Before, as you see in the question and answer between Nansen and Joshu, Joshu asked him, “How can I follow the way if I don't try to observe it?” Or, in other words, “Is it possible for me to observe our way without trying to observe our way?” But Nansen said, “If you try to observe our way, that way is not the true way.” [Laughs.] How will you understand this point? It means that, until you have some power or some experience of real practice, you will not understand what is the true way.

Even if I explain what is the true way, and even if you understand what I say, that is not the true way. Only when actually you have that power to extend your experience to everyday life,  then, and without trying to observe our way, naturally, intuitively, you are able to observe our way. That is true. You understand?

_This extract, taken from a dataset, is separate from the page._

Simulation summary

rev-vdW-DF2 gives rhombohedral Sr2SnI6 (R-3m) a calculated E_g of 1.89 eV.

To follow our way rigidly, to attain some power or some enlightenment experience may not be the true way. But while you are doing so, unexpectedly [laughs] your enlightenment will come to you. And, that enlightenment is not the enlightenment you expected [laughs, laughter]. That will be how you will experience our true way.

Dogen Zenji always says, “Don't try to attain enlightenment. Just [laughs, laughter] practice it, as though you have some idea of enlightenment—like a beautiful picture.” To attain, to realize, to actualize that idea, you practice zazen. What you get is a quite different thing. It will not be the painting of a rice cake. What you will get is something quite different. That is true.

So in koan practice, you try hard to attain enlightenment. In shikantaza we do not try to attain enlightenment. Or, in shikantaza we have no time [laughs] to expect something. We have pain in our legs, and sometimes it may be very cold [laughs]. To remain in the right posture is difficult. And if you are involved in our practice with right posture, with good breathing, you have no time even to try to have a beautiful picture of enlightenment [laughs]. It is already hard enough to sit, and you have no other idea of some imagination.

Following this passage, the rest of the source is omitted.